Use BetterTransformer for fast inference
🚀 Feature
PyTorch 1.12 came with a speed bump in Transformer encoder inference speeds through BetterTransformer. Because of Unbabel's efforts to improve usability and efficiency (~COMETINHO), such improvements might be a useful addition to the library.
Implementation
Implementation is relatively straightforward (blog, docs) to implement. This requires accelerate and optimum, which can be optional dependencies (pip install unbabel-comet[bettertransformer]).

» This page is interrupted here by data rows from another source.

DFT results

reaction cyclo[CCHCHCHCH]* → cyclo[CCCHCHCH]* + H* on Mo/Si-terminated tetragonal MoSi2(110) / harmonic transition-state theory on r2SCAN+rVV10//rev-vdW-DF2 (remark: the same calculation in rev-vdW-DF2 missed its lab check on barriers) / lg(k_fwd/s⁻¹) at 200 °C: 9.9 / lg(k_fwd/s⁻¹) at 300 °C: 10.6 / lg(k_fwd/s⁻¹) at 400 °C: 11.2 / log10 kb (s⁻¹ per site, unit coverages) at 300 °C: 3.6
reaction HCl* → Cl* + H* on Al-terminated θ-CuAl2(001) precovered with 5.5 Cl per nm², supercell area of 1.46 nm² / harmonic transition-state theory on rev-vdW-DF2 (remark: this method missed its lab check on clean surfaces' barriers; an adsorbed state may be short-lived) / lg(k_fwd/s⁻¹) at 200 °C: 8.7 / lg(k_fwd/s⁻¹) at 300 °C: 9.3 / lg(k_fwd/s⁻¹) at 400 °C: 9.6
Al(CH3)Cl(a) → AlCl(a) + CH3(a) on the tungsten (110) surface / harmonic transition-state theory on RPBE//rev-vdW-DF2 (remark: a bond is so stretched that an adsorbate may be little more than its pieces; the barrier may be far too high, as the path may not begin at the reactant's lowest pose) / lg(k_fwd/s⁻¹) at 200 °C: 7.4 / lg(k_fwd/s⁻¹) at 300 °C: 8.2 / lg(k_fwd/s⁻¹) at 400 °C: 8.8
the reaction HI* → H* + I* on Mo(111) / harmonic transition-state theory on rev-vdW-DF2 (remark: this method missed its lab check on barriers) / lg(k_fwd/s⁻¹) at 200 °C: 12.1 / lg(k_fwd/s⁻¹) at 300 °C: 12.3 / lg(k_fwd/s⁻¹) at 400 °C: 12.4 / log10 kb (s⁻¹ per site, unit coverages) at 300 °C: -8.6 / log10 of the reactive sticking coefficient at 300 °C: 0.0
elementary step SiH2OC(CF3)(CHC(CF3)(O))* → SiH2* + hfac* over Ru(0001), hfac: hexafluoroacetylacetonate / harmonic transition-state theory on r2SCAN+rVV10//rev-vdW-DF2 (remark: the same calculation in rev-vdW-DF2 missed its lab check on barriers) / lg(k_fwd/s⁻¹) at 200 °C: 8.6 / lg(k_fwd/s⁻¹) at 300 °C: 9.4 / lg(k_fwd/s⁻¹) at 400 °C: 10.0 / log10 kb (s⁻¹ per site, unit coverages) at 300 °C: 8.1
the reaction Mo((CH3)3CNH)(NH2)* → Mo((CH3)3CN)(NH2)* + H* on Mo/N-terminated β-Mo2N(001) / harmonic transition-state theory on rev-vdW-DF2 (remark: this method missed its lab check on barriers; the program warned about an electronic state; the barrier may be too low, as DFT didn't follow the whole path) / lg(k_fwd/s⁻¹) at 200 °C: 5.7 / lg(k_fwd/s⁻¹) at 300 °C: 7.0 / lg(k_fwd/s⁻¹) at 400 °C: 8.0 / log10 kb (s⁻¹ per site, unit coverages) at 300 °C: 0.3
surface dissociation step SiHCl* + * → SiH* + Cl* on Ni/Si-terminated NiSi(111) / harmonic transition-state theory on rev-vdW-DF2 (remark: this method missed its lab check on barriers) / lg(k_fwd/s⁻¹) at 200 °C: 9.5 / lg(k_fwd/s⁻¹) at 300 °C: 10.0 / lg(k_fwd/s⁻¹) at 400 °C: 10.3 / log10 kb (s⁻¹ per site, unit coverages) at 300 °C: 2.0
breakdown of CNH2 already adsorbed on Si-terminated CoSi2(111) into NH2* and adsorbed C / harmonic transition-state theory on r2SCAN+rVV10//rev-vdW-DF2 (remark: the same calculation in rev-vdW-DF2 missed its lab check on barriers) / lg(k_fwd/s⁻¹) at 200 °C: -4.3 / lg(k_fwd/s⁻¹) at 300 °C: -1.3 / lg(k_fwd/s⁻¹) at 400 °C: 0.8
Computed values

Compound & Symmetry & Case & Functional & Remark & Longitudinal wave velocity of the polycrystalline aggregate [km s⁻¹] & Transverse sound velocity vt of the polycrystalline aggregate [km s⁻¹] & θD from the mean sound velocity [K] & experiment \\
\hline
MoMnIrGe & F-43m & - & SevenNet-l3i5 (machine-learned potential) & - & 4.448 & 1.446 & 202.6 & - \\
VF3 & Pm-3m & - & MACE-MPA-0 (machine-learned potential) & - & 8.032 & 4.203 & 564.2 & - \\
cubic Laves phase LaIr2 & - & - & CHGNet 0.3.0 (machine-learned potential) & - & 3.648 & 1.278 & 160.7 & - \\
Ag7Cu & Fm-3m & - & EAM (force field) & - & 3.934 & 1.846 & 242.7 & - \\
Mn2FePtNi8 & Cm & - & DFT (PBEsol) & - & 5.922 & 3.255 & 482.4 & - \\
Ti15Ru & Pm-3m & - & PET-OMat-S (machine-learned potential) & - & 5.342 & 2.497 & 325.5 & - \\
Rb3TcH6 & Fm-3m & - & AM05 & - & 3.417 & 1.981 & 251.3 & - \\
CsLaTa2O6 & Fm-3m & - & MACE-MPA-0 (machine-learned potential) & - & 5.484 & 2.695 & 375.7 & - \\
MnIrCoAl & P4/nmm & - & DFT (PBEsol) & - & 5.659 & 2.967 & 425.9 & - \\
Pd5Ni7 & Cmmm & on the lattice of Co5Ni7 & r2SCAN meta-GGA & - & 7.018 & 3.222 & 492.3 & - \\
Ir7In & Fm-3m & - & r2SCAN meta-GGA & - & 5.243 & 2.950 & 398.6 & - \\
Fe2Au5Si & Pbam & - & r2SCAN meta-GGA & not the ground state & 3.410 & 1.280 & 171.3 & - \\
Ti3MnPt12 & Im-3m & on the lattice of MnCr3Pt12 & MACE-MPA-0 (machine-learned potential) & - & 4.894 & 2.559 & 344.8 & - \\
CrPS2 & C2/m & - & DFT (PBEsol) & doubtful: it relaxed to a cell whose proportions differ from the given one's by over 8% & 5.501 & 2.764 & 356.8 & - \\
rock-salt InP & - & at 1 GPa & MACE-MPA-0 (machine-learned potential) & - & 4.873 & 2.557 & 309.3 & InP (zincblende, F-43m) at ambient pressure: longitudinal speed of sound = 5.13 km/s (300 K), transverse speed of sound = 3.1 km/s (300 K), Debye temperature = 321 K (0 K) \\
LiVOsSn & F-43m & - & PET-OMAD-S (machine-learned potential) & - & 4.662 & 2.095 & 288.1 & - \\
La2GaTe & R-3m & - & r2SCAN meta-GGA & - & 3.691 & 1.923 & 199.7 & - \\
purple plague (AuAl2) & Fm-3m & - & PET-OMAD-S (machine-learned potential) & - & 4.414 & 2.171 & 276.7 & Debye temperature = 297 K (CaF2 type, calorimetric, from 1.4-4.2 K heat capacity, low-temperature calorimetry) \\
HfNbMnFe & F-43m & - & PET-OMat-S (machine-learned potential) & - & 5.271 & 2.748 & 371.9 & - \\
MnPt2Co & I4/mmm & - & DFT (PBEsol) & not the ground state & 4.668 & 2.591 & 362.4 & - \\
MgCo6GaC2 & Fm-3m & - & PET-OMat-S (machine-learned potential) & - & 6.832 & 3.771 & 570.9 & - \\
CaYCu4 & F-43m & - & PET-MAD-S 1.6 (machine-learned potential) & - & 4.048 & 1.741 & 228.4 & - \\
TiFeCo4 & F-43m & - & MACE-MPA-0 (machine-learned potential) & - & 6.313 & 3.087 & 448.3 & - \\
Zn6SSe2Te3 & Amm2 & - & DFT (PBEsol) & - & 4.144 & 2.210 & 253.2 & - \\
B1 ScP & - & - & MACE-MPA-0 (machine-learned potential) & - & 7.710 & 4.683 & 580.0 & - \\
WPt7 & Fm-3m & - & MACE-MPA-0 (machine-learned potential) & - & 4.319 & 1.988 & 266.6 & - \\
TiMnAu6 & C2/m & - & r2SCAN meta-GGA & - & 3.585 & 1.558 & 203.9 & - \\
FeIr3 & Pm-3m & - & PET-OMat-S (machine-learned potential) & - & 4.383 & 2.913 & 394.3 & - \\
GaMnIr2 & P4/mmm & - & r2SCAN meta-GGA & - & 4.851 & 2.422 & 336.8 & - \\
Ba3GeO5 & P-43m & - & MACE-MPA-0 (machine-learned potential) & - & 4.394 & 2.175 & 267.7 & - \\
LuGaO3 & Pm-3m & - & MACE-MPA-0 (machine-learned potential) & - & 5.979 & 3.196 & 478.4 & - \\
SrCrO2 & P4/mmm & on the lattice of SrCuO2 & DFT (PBEsol) & - & 6.347 & 3.620 & 508.8 & - \\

If both of these are installed (with sufficient versions) alongside PyTorch 1.13 (min. requirement to work with Optimum API), then we can set a global constant BETTER_TRANSFORMER_AVAILABLE = True.
As an example, this line:
https://github.com/Unbabel/COMET/blob/master/comet/encoders/bert.py#L38
should be followed by:
if self.use_bettertransformer and BETTER_TRANSFORMER_AVAILABLE:
self.model = BetterTransformer.transform(self.model, keep_original_model=False)
And that's about it.
Of course, which class to implement use_bettertransformer is something that has to be decided but apart from that I think this is a feasible addition that can lead to significant speed improvements.
I can work on this if needed but I need guidance on which class to implement self.use_bettertransformer in and whether the logic (if-statement) above should be implemented on a per-model basis or if we can generalize it somehow.
yep this seems like a good idea.
I'll try to find some time to test it! Thanks!